Unless someone rage-quits, which has happened, people tend to dissipate. Their 
priorities shift and they come around less, but it often takes time to say 
they are done. I don't think kwm has to step down for anyone else to get 
involved, but if so, then I'd say that already happened with the 
aforementioned statement on IRC.

According to https://wiki.freebsd.org/Graphics/ the x11 team is:
Baptiste Daroussin (active, but busy with many other things)
Eitan Adler (not seen active with x11 in at least a year)
Jean-Sébastien Pédron (x11 inactive since last summer, active on other ports)
Jung-uk Kim (not seen active with x11, active elsewhere)
Koop Mast (inactive for at least half a year)
Niclas Zeising (not seen active in at least a year)
MatthewRezny ("they new guy")

Now I know that page isn't really up to date because I have not been able to 
edit it (I need to bug someone about wiki permissions) to state the current 
status, but I as I don't see Mark Johnston, Johannes Lundberg, Kip Macy, Pete 
Wright, or Johannes Dieterich on that list, I wouldn't count y'all as members 
of x11 at . You might all be doing some great work in your FreeBSDDesktop 
project, but that is separate from the FreeBSD project. If you would like to 
volunteer for team x11@ then I encourage you to get active on our IRC channel 
and ask to be added to the team roster.

> >> > I had not noticed that your review was updated recently as it sat idle
> >> > for
> >> > quite a while after the update to 13.0.x landed in ports. I'm curious
> >> > about
> >> > the comment regarding a need for libudev. As far as I know, Mesa
> >> > dropped the
> >> > dependence on udev in v13 and relies upon libdrm for all the direct
> >> > hardware
> >> > interaction.

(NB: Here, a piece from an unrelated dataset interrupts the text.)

Simulation summary

We ran r²SCAN+U on Ba4Mn3AmO12 (R-3m) and found that its Am 5f PDOS per atom integrated over occupied states is 5.9, its occupied Am 5f band center relative to the valence band maximum is -1.15 eV, its O 2p PDOS per atom integrated over occupied states is 5.0 and its occupied O 2p band center relative to the valence band maximum is -2.76 eV. When CaLaPtSi3 (Fmmm) is calculated with r2SCAN, the Si 3p PDOS per atom integrated over occupied states is 3.1 and the Si 3p-band center vs. E<sub>F</sub> (occupied states) is -3.14 eV. We ran r2SCAN on GdCoAl5 (P4/mmm) and found that its Gd 5d PDOS per atom integrated over occupied states is 2.9, its Gd 5d-band center vs. E<sub>F</sub> (occupied states) is -2.61 eV, its Gd 4f PDOS per atom integrated over occupied states is 7.0, its Gd 4f-band center vs. E<sub>F</sub> (occupied states) is -4.71 eV, its Co 3d PDOS per atom integrated over occupied states is 8.1 and its Co 3d-band center vs. E<sub>F</sub> (occupied states) is -1.89 eV. We ran r2SCAN on Zr3NbCo8 (R3m) and found that its Zr 4d PDOS per atom integrated over occupied states is 3.2, its Zr 4d-band center vs. E<sub>F</sub> (occupied states) is -2.58 eV, its Nb 4d PDOS per atom integrated over occupied states is 4.4, its Nb 4d-band center vs. E<sub>F</sub> (occupied states) is -2.27 eV, its Co 3d PDOS per atom integrated over occupied states is 7.8 and its Co 3d-band center vs. E<sub>F</sub> (occupied states) is -2.51 eV. We ran r2SCAN on Ga<sub>2</sub>ZnPtCa (Imm2) and found that its Pt 5d PDOS per atom integrated over occupied states is 9.2, its Pt 5d-band center vs. E<sub>F</sub> (occupied states) is -3.44 eV, its Zn 3d PDOS per atom integrated over occupied states is 10, its Zn 3d-band center vs. E<sub>F</sub> (occupied states) is -7.43 eV, its Ga 4s PDOS per atom integrated over occupied states is 1.3 and its Ga 4s-band center vs. E<sub>F</sub> (occupied states) is -6.59 eV. When PbMgC<sub>2</sub>O<sub>6</sub> (R-3) is calculated with r2SCAN, the Pb 6s PDOS per atom integrated over occupied states is 2.0, the occupied Pb 6s band center relative to the valence band maximum is -5.21 eV, the Pb 6p PDOS per atom integrated over occupied states is 0.8, the occupied Pb 6p band center relative to the valence band maximum is -3.77 eV, the C 2p PDOS per atom integrated over occupied states is 1.4 and the occupied C 2p band center relative to the valence band maximum is -6.26 eV. When Au<sub>3</sub>Sb<sub>2</sub> (C2/c) is calculated with r2SCAN, the Au 5d PDOS per atom integrated over occupied states is 9.7, the Au 5d-band center vs. E<sub>F</sub> (occupied states) is -4.68 eV, the Sb 5s PDOS per atom integrated over occupied states is 1.8, the Sb 5s-band center vs. E<sub>F</sub> (occupied states) is -9.41 eV, the Sb 5p PDOS per atom integrated over occupied states is 3.4 and the Sb 5p-band center vs. E<sub>F</sub> (occupied states) is -3.37 eV. We ran r2SCAN on Hg<sub>3</sub>Tb (P6<sub>3</sub>/mmc) and found that its Tb 5d PDOS per atom integrated over occupied states is 2.8, its Tb 5d-band center vs. E<sub>F</sub> (occupied states) is -2.41 eV, its Hg 5d PDOS per atom integrated over occupied states is 9.9 and its Hg 5d-band center vs. E<sub>F</sub> (occupied states) is -7.71 eV. We ran r2SCAN on AmSc<sub>2</sub>Ba<sub>3</sub>O<sub>9</sub> (P-3m1) and found that its Ba 5p PDOS per atom integrated over occupied states is 5.9, its occupied Ba 5p band center relative to the valence band maximum is -11.01 eV, its Sc 3d PDOS per atom integrated over occupied states is 1.3, its occupied Sc 3d band center relative to the valence band maximum is -2.43 eV, its Am 6d PDOS per atom integrated over occupied states is 1.7 and its occupied Am 6d band center relative to the valence band maximum is -3.48 eV. When Pt<sub>14</sub>CrW (P4/mmm) is calculated with r2SCAN, the W 5d PDOS per atom integrated over occupied states is 4.7, the W 5d-band center vs. E<sub>F</sub> (occupied states) is -4.00 eV, the Cr 3d PDOS per atom integrated over occupied states is 4.9, the Cr 3d-band center vs. E<sub>F</sub> (occupied states) is -2.12 eV, the Pt 5d PDOS per atom integrated over occupied states is 8.9 and the Pt 5d-band center vs. E<sub>F</sub> (occupied states) is -3.57 eV. When C<sub>7</sub>H<sub>10</sub>Cl<sub>3</sub>NO<sub>4</sub> (P3<sub>1</sub>) is calculated with r²SCAN+rVV10, the N 2p PDOS per atom integrated over occupied states is 3.6, the occupied N 2p band center relative to the valence band maximum is -6.35 eV, the Cl 3p PDOS per atom integrated over occupied states is 5.0 and the occupied Cl 3p band center relative to the valence band maximum is -2.57 eV. We ran r2SCAN on Ir<sub>2</sub>PaEu (Pmmn) and found that its Pa 5f PDOS per atom integrated over occupied states is 1.6, its Pa 5f-band center vs. E<sub>F</sub> (occupied states) is -2.28 eV, its Ir 5d PDOS per atom integrated over occupied states is 7.8 and its Ir 5d-band center vs. E<sub>F</sub> (occupied states) is -3.02 eV. We ran r²SCAN+U+rVV10 on MnCu<sub>2</sub>Cs<sub>3</sub>Cl<sub>8</sub> (P2<sub>1</sub>/m) and found that its Cl 3p PDOS per atom integrated over occupied states is 5.7 and its Cl 3p-band center vs. E<sub>F</sub> (occupied states) is -3.08 eV. When Cu<sub>3</sub>O<sub>6</sub>P (Cmc2<sub>1</sub>) is calculated with r2SCAN, the Cu 3d PDOS per atom integrated over occupied states is 9.1, the occupied Cu 3d band center relative to the valence band maximum is -2.38 eV, the P 3p PDOS per atom integrated over occupied states is 1.1, the occupied P 3p band center relative to the valence band maximum is -5.91 eV, the O 2p PDOS per atom integrated over occupied states is 5.1 and the occupied O 2p band center relative to the valence band maximum is -3.72 eV. When Ru<sub>2</sub>ZnBa<sub>6</sub>O<sub>12</sub> (C2/m) is calculated with r2SCAN, the O 2p PDOS per atom integrated over occupied states is 5.2 and the occupied O 2p band center relative to the valence band maximum is -2.23 eV. We ran r2SCAN on Sr2Ir4GaSn3 (P-4m2) and found that its Sn 5s PDOS per atom integrated over occupied states is 1.4, its Sn 5s-band center vs. E<sub>F</sub> (occupied states) is -8.11 eV, its Sn 5p PDOS per atom integrated over occupied states is 2.8 and its Sn 5p-band center vs. E<sub>F</sub> (occupied states) is -3.53 eV. We ran r²SCAN+rVV10 on NOClF<sub>4</sub> (I4cm) and found that its N 2p PDOS per atom integrated over occupied states is 2.4, its occupied N 2p band center relative to the valence band maximum is -8.17 eV, its Cl 3p PDOS per atom integrated over occupied states is 3.4, its occupied Cl 3p band center relative to the valence band maximum is -4.44 eV, its O 2p PDOS per atom integrated over occupied states is 3.8 and its occupied O 2p band center relative to the valence band maximum is -8.93 eV. When NiLaB<sub>3</sub>O<sub>7</sub> (Cmme) is calculated with r²SCAN+U, the La 5d PDOS per atom integrated over occupied states is 1.0, the occupied La 5d band center relative to the valence band maximum is -3.79 eV, the La 4f PDOS per atom integrated over occupied states is 0.2, the occupied La 4f band center relative to the valence band maximum is -2.63 eV, the Ni 3d PDOS per atom integrated over occupied states is 8.2 and the occupied Ni 3d band center relative to the valence band maximum is -2.48 eV. We ran r²SCAN+rVV10 on Ho<sub>2</sub>CeCs<sub>2</sub>S<sub>6</sub> (C2/m) and found that its S 3p PDOS per atom integrated over occupied states is 4.8 and its occupied S 3p band center relative to the valence band maximum is -1.20 eV. We ran r²SCAN+rVV10 on TlCl<sub>4</sub> (C2/m) and found that its Tl 6s PDOS per atom integrated over occupied states is 1.0, its occupied Tl 6s band center relative to the valence band maximum is -6.13 eV, its Tl 6p PDOS per atom integrated over occupied states is 1.3, its Cl 3p PDOS per atom integrated over occupied states is 5.2 and its occupied Cl 3p band center relative to the valence band maximum is -1.96 eV. We ran r²SCAN+rVV10 on Bi<sub>2</sub>La<sub>6</sub>AsTe<sub>3</sub> (C2/m) and found that its La 5d PDOS per atom integrated over occupied states is 2.1, its La 4f PDOS per atom integrated over occupied states is 0.2, its La 4f-band center vs. E<sub>F</sub> (occupied states) is -2.04 eV, its Bi 6s PDOS per atom integrated over occupied states is 1.5, its Bi 6s-band center vs. E<sub>F</sub> (occupied states) is -10.86 eV and its Bi 6p PDOS per atom integrated over occupied states is 3.7. When Cu<sub>2</sub>RuY<sub>3</sub> (P4/mmm) is calculated with r2SCAN, the Y 4d PDOS per atom integrated over occupied states is 2.2, the Y 4d-band center vs. E<sub>F</sub> (occupied states) is -2.02 eV, the Ru 4d PDOS per atom integrated over occupied states is 7.5, the Ru 4d-band center vs. E<sub>F</sub> (occupied states) is -1.78 eV, the Cu 3d PDOS per atom integrated over occupied states is 9.7 and the Cu 3d-band center vs. E<sub>F</sub> (occupied states) is -3.20 eV. When AgYSrS<sub>3</sub> (C2/m) is calculated with r2SCAN, the Ag 4d PDOS per atom integrated over occupied states is 9.8, the occupied Ag 4d band center relative to the valence band maximum is -3.52 eV, the Y 4d PDOS per atom integrated over occupied states is 1.8, the S 3p PDOS per atom integrated over occupied states is 5.0 and the occupied S 3p band center relative to the valence band maximum is -2.72 eV. We ran r2SCAN on AlFePu (C2/m) and found that its Al 3p PDOS per atom integrated over occupied states is 2.0 and its Al 3p-band center vs. E<sub>F</sub> (occupied states) is -2.44 eV.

Initially, I had some hope to use libudev-devd as a single
> >> > translation layer, but after reading through the libdrm code it became
> >> > obvious
> >> > that would not be the case as the conditional udev code in libdrm is
> >> > withing
> >> > Linux-specific code paths so no help to us. Thus, I implemented support
> >> > for our
> >> > platform directly in libdrm in order to drop dependence on libdevq,
> >> > which was
> >> > needed for no other purpose. Could you explain why Mesa 17 would need
> >> > libudev-
> >> > devd for AMDGPU?
> >> 
> >> We used libudev for loader related functionality in Mesa. I am happy
> >> if
> >> we do not need it anymore, at the time Kip and I just wanted to get
> >> rid
> >> of libdevq -- a FreeBSD-ism. libdrm did not support the linuxkpi
> >> amdgpu
> >> and Mesa would not load radeonsi properly.
> > 
> > Is libdrm missing some functionality I should implement, or was it just
> > a
> > matter that the version with libdevq hacked in was only partially
> > working? I
> > have tried to address the shortcomings I knew of in libdrm and cater to
> > the
> > differences I was aware of in drm-next, so it would be good to know if
> > libdrm
> > sans libdevq works for what you need. I've only had test reports from
> > users of
> > drm-next that have replaced libdrm and removed libdevq, but may still
> > have a
> > modified version of Mesa. I do not know the extent of changes in the
> > the
> > external ports collection.
> 
> It didn't work back then for amdgpu with libdevq. I believe i915 worked,
> so you may well just get those reports now as the number of people with
> amdgpu HW is probably tiny.
>
Please test the new libdrm and let me know the situation. "It didn't work back 
then" doesn't tell me anything meaningful about the prior deficiencies.
 
> >> Concerning the libdrm udev: as you may have seen from the
> >> FreeBSDDesktop
> >> github, I tried to do that before Christmas w/o success.
> > 
> > I have not trawled through GitHub nor was I planning to. The work there
> > is
> > focused on newer hardware than I own and I have enough else to keep me
> > occupied supporting the hardware I do own, which includes stuff I must
> > revive
> > support for after it feel by the wayside over the last several years.
> > If there
> > is stuff worth looking at, please point it out to me.
> 
> I believe bapt has committed all the wayland ports from Johannes
> Lundberg, there are some alpha ports for ROCm in there but those are
> blocked on amdkfd at the moment.
> 
> This github will be deleted once Mesa 17 hits the tree and replaced with
> a fresh one (the svn->git force push has broken this one)
> 
One more reason I have no interest in using github.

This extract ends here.